Basis of Presentation and Going Concern
 
These unaudited condensed consolidated interim financial statements have been prepared in accordance with accounting principles generally accepted in the United States (“US GAAP”) applicable to going concern. The accounting policies followed in preparing these condensed consolidated interim financial statements are those used by the Company as set out in the audited consolidated financial statements for the year ended December 31, 2018 other than noted below.
 
Certain information and note disclosures normally included for annual consolidated financial statements prepared in accordance with US GAAP have been omitted. These unaudited condensed consolidated interim financial statements should be read together with the audited consolidated financial statements of the Company for the year ended December 31, 2018.
 
In the opinion of Management, all adjustments considered necessary (including reclassifications and normal recurring adjustments) to present fairly the financial position, results of operations and cash flows as at March 31, 2019 and for all periods presented, have been included in these unaudited condensed consolidated interim financial statements. The interim results are not necessarily indicative of results for the full year ending December 31, 2019, or future operating periods.
 
The Company’s access to the net assets of GQM LLC is determined by the Board of Managers of GQM LLC.  The Board of Managers is not controlled by the Company and therefore there is no guarantee that any access to the net assets of GQM LLC would be provided to the Company in order to continue as a going concern. The Board of Managers of GQM LLC determine when and if distributions from GQM LLC are made to the holders of its membership units at their sole discretion.
 
Under the terms of the Note Payable, the Company was originally required to pay the following amounts to the Clay Group on the following dates:
$1.7 million of interest and principal on January 1, 2019, $3.9 million of interest and principal on April 1, 2019 and $21.7 million of interest and principal on May 21, 2019. On December 27, 2018, the Company and the Clay Group agreed to postpone the January 1, 2019 payment of $1.7 million of interest and principal until February 1, 2019 for a restructuring fee of $125. On January 31, 2019, the Company and the Clay Group agreed to an additional extension to
February 8, 2019 for a restructuring fee of $75. On February 9, 2019, the parties agreed to defer the payments of all principal and interest mentioned above until completion of a proposed transaction involving the sale of 
our 50% ownership in Soledad Mountain (see Note 16).
 
As at March 31, 2019, the Company had a working capital deficit of $15.3 million and during the three months ended March 31, 2019, the cash used in operating activities was $1.0 million. The Company is currently unable to repay the interest and principal payments due on the November 2017 Loan. The Company relies on cash distributions from GQM LLC to service its debt and such distributions are contingent on GQM LLC’s ability to generate positive cash flows. The Company reviewed the 2019 budget and Life of Mine Plan and the results for the three months ended March 31, 2019 and has determined it is unlikely it will receive sufficient distributions from GQM LLC to service its debt in early 2019. This situation raises substantial doubt about the Company’s ability to continue as a going concern.

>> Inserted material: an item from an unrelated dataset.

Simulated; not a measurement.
{"formula": "Ag2CdSiTe2Se2", "space_group": "C2", "property": "point defect", "of": {"defect": "Cd vacancy"}, "method": {"name": "r²SCAN+rVV10 supercell at one k-point, searched from several starting structures in PBEsol, corrected for its size, and set against HSE06's band edges", "program": "VASP 6.6.1, with our DFT code for the band edges and the permittivity, and pydefect 0.10.1 for the correction"}, "notes": ["Charges from +2 to −2 were calculated, in a supercell of 48 atoms whose images lie 11.4 Å apart. There, at one mean-value k-point, away from Γ, VASP relaxed 22 defect structures with PBEsol, and then, with r²SCAN+rVV10, the best at each charge that the defect held. A relaxation stops, often at its first step in the second functional, once it is predicted to gain under 4 meV more in the first or 8 meV in the second, and that gain is counted. One that runs out of steps may have up to 50 meV left. The size correction (after Kumagai and Oba) uses a static permittivity of 10.2 to 11.5 by axis.", "The remaining notes are on the crystal's structure and ground state.", "r²SCAN+rVV10 puts Cu's and Ag's filled d levels too high, so such a compound's gap is typically 0.6 to 1.1 eV too narrow, and can close.", "With spin–orbit coupling a gap in r²SCAN+rVV10 is usually too narrow, so it needn't be nearer the real one than the gap without."], "caution": "Some of these results are doubtful; see the notes after them.", "values": {"host_band_gap_eV": 1.33, "stable_charges": [0, -1, -2], "transition_levels": [{"charges": "0/-1", "above_valence_band_eV": 0.1, "below_conduction_band_eV": 1.23, "kind": "probably a shallow acceptor"}, {"charges": "-1/-2", "above_valence_band_eV": 0.37, "below_conduction_band_eV": 0.95}], "formation_energy_with_fermi_level_at_valence_band_top_eV": {"0": 1.68, "-1": 1.77, "-2": 2.15}, "formation_energy_with_fermi_level_in_mid_gap_eV": 0.82, "growth_for_these_energies": {"favours_the_defect": "most", "chemical_potentials_from_elements_at_0_K_eV": {"Cd": -1.03}, "in_equilibrium_with": ["the phases into which the crystal would decompose, in its place", "elemental Te", "solid CdTe from the Materials Project"]}, "opposite_growth": {"chemical_potentials_from_elements_at_0_K_eV": {"Cd": -0.79}, "in_equilibrium_with": ["the phases into which the crystal would decompose, in its place", "elemental Ag", "solid Ag₂Te from the Materials Project", "solid CdTe from the Materials Project"], "adds_to_formation_energy_eV": 0.24}, "unpaired_electrons": {"0": 0, "-1": 1, "-2": 0}}, "structure": {"cell": {"a": 13.541, "b": 6.044, "c": 6.004, "beta": 114.75}, "sites": [["Ag", "4c", 0.2487, 0, 0.2842], ["Cd", "2a", 0, 0.533, 0], ["Si", "2b", 0, 0.051, 0.5], ["Te", "4c", 0.1277, 0.8039, 0.8387], ["Se", "4c", 0.1102, 0.253, 0.3738]], "relaxed_in": "r²SCAN+rVV10", "starting_structure": "a calculated one from the Open Quantum Materials Database"}, "ground_state": {"method": "r²SCAN+rVV10", "program": "our DFT code", "energy_above_hull_meV_per_atom": 60, "magnetic_order": "none"}, "notes_on_the_results": {"notes": ["Aligned by the mean electrostatic potential, HSE06's valence-band top lies 0.34 eV below r²SCAN+rVV10's, and its conduction-band bottom 0.20 eV above r²SCAN+rVV10's, whose gap is 0.79 eV with the supercell's settings. These values leave out spin–orbit coupling, which narrows the ground state's gap by 0.11 eV. Unless it is said below, a deep level stays put while those edges move, so its depth changes by that edge's shift.", "At a charge of 0 and −1 the hole has a wide orbital made of the band's own states, so that hole's energy is counted from the valence-band top, and moves with it from r²SCAN to HSE06.", "At a charge of −2, its 2 nearest Se (at first 2.71 Å away) move about 0.15 Å inwards, and its 2 nearest Te (at first 2.83 Å away) move about 0.3 Å inwards. At a charge of −1, with one unpaired electron, its 2 nearest Se (at first 2.71 Å away) move about 0.15 Å inwards, and its 2 nearest Te (at first 2.83 Å away) move about 0.35 Å inwards. At a charge of 0, its 2 nearest Se (at first 2.71 Å away) move about 0.15 Å inwards, and its 2 nearest Te (at first 2.83 Å away) move about 0.45 Å inwards.", "These energies put the crystal 60 meV per atom above its competing phases of other formulas, so it is taken as level with them, which narrows the chemical potentials' range or fixes them.", "The following capture's numbers are only for information, and aren't settled, since a carrier has a wide orbital, which so small a cell confines. At a charge of −1 the defect can capture an electron from the conduction-band bottom, which frees 0.95 eV. The atoms then move, by 1.9 amu^½ Å in mass-weighted distance, and give 0.07 eV to phonons, so the emission peaks at 0.89 eV. Of that relaxation, 0.05 eV is the correction for the cell's size, mostly for the ions' polarisation beyond it. The motion and its forces are only those within the cell. They relax too little within the cell for the phonons' energy to be told from noise, but by a classical estimate the band is 0.14 eV wide at half its height at 300 K. As it came, that energy is 23 meV, for a Huang–Rhys factor of 2.8, which is only for information. The two states' parabolas cross 3.0 eV up, which is the classical barrier to capture without light. Any error in HSE06's gap passes into these energies.", "At a charge of +2 at least one starting structure didn't settle, or rearranged the whole cell, and is left out. At a charge of 0 or above, the vacancy's holes can bond the anions around it in many ways. So further starting structures brought those anions together, or moved one towards the empty site. The most promising new structures, if any, were also relaxed in r²SCAN+rVV10, and count where it finds them clearly lower. A still lower one isn't ruled out.", "With the Fermi level less than 0.26 eV below the conduction-band bottom its energy is below zero, so it would form until it had pushed the Fermi level back. No growth is in equilibrium with so unstable a crystal. Its own atoms' chemical potentials are on average 0.06 eV higher than those that are used, and one element's may be many times that, which would shift the formation energies, but not the levels.", "The level (0/−1) is probably shallow, since nearly all of its depth is the correction for the cell's size."], "on_the_method": {"known_error": "This sort of defect wasn't checked systematically, but donors' levels deeper than 0.1 eV were 0.4 eV from measured ones on average, and anion vacancies' 0.6 eV; formation energies were 0.5 eV off for Schottky and Frenkel pairs, nearly all in halides, and a like calculation of neutral oxygen vacancies was 0.8 eV off."}}, "run_times": {"this_property": ["Our DFT code, r²SCAN single point, 2 runs (8 atoms): 10 s (48 k-points) and 22 s (200 k-points) on 4 vCPUs.", "Our DFT code, r²SCAN single point with band energies, 3 runs (8 atoms, 96 k-points): from 16 s (bands at 17 k-points) to 44 s (bands at 180 k-points) on 4 vCPUs, summing to 96 s.", "Our DFT code, HSE06 single point with band energies (8 atoms, 75 k-points, bands at 2 k-points): 2.4 min on 16 vCPUs (AMD EPYC).", "Our DFT code, HSE06 single point (8 atoms, 75 k-points): 1.8 min on 16 vCPUs (AMD EPYC).", "Our DFT code, r²SCAN single point with band energies (8 atoms, 100 k-points, bands at 4 k-points): 16 s on 4 vCPUs (AMD EPYC).", "Our DFT code, r²SCAN DFPT Γ-point phonons, permittivity and Born charges with their ground state (8 atoms, 96 k-points, 648-point k-mesh for the density and further k-points of its own for the field's response): 3.2 min on 16 vCPUs (AMD EPYC).", "pydefect, finite-size charge corrections, 18 runs: 2 to 3 s each on 4 vCPUs (AMD EPYC), summing to 38 s.", "Its runs, timed or not, include those on the perfect crystal, and any on an element, but not those behind its hull of competing phases."]}}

Consequently, since the third quarter of 2018, the Company had pursued discussions with the Clay Group to restructure the reimbursement of the debt payments. The discussions terminated with the February 9, 2019 proposed transaction (see Note 16).
 
The unaudited condensed consolidated interim financial statements do not reflect adjustments to the carrying values of the assets and liabilities, the reported revenues and expenses, and the balance sheet classifications used, that would be necessary if the company were unable to realize its assets and settle its liabilities as a going concern in the normal course of operations. Such adjustments could be material.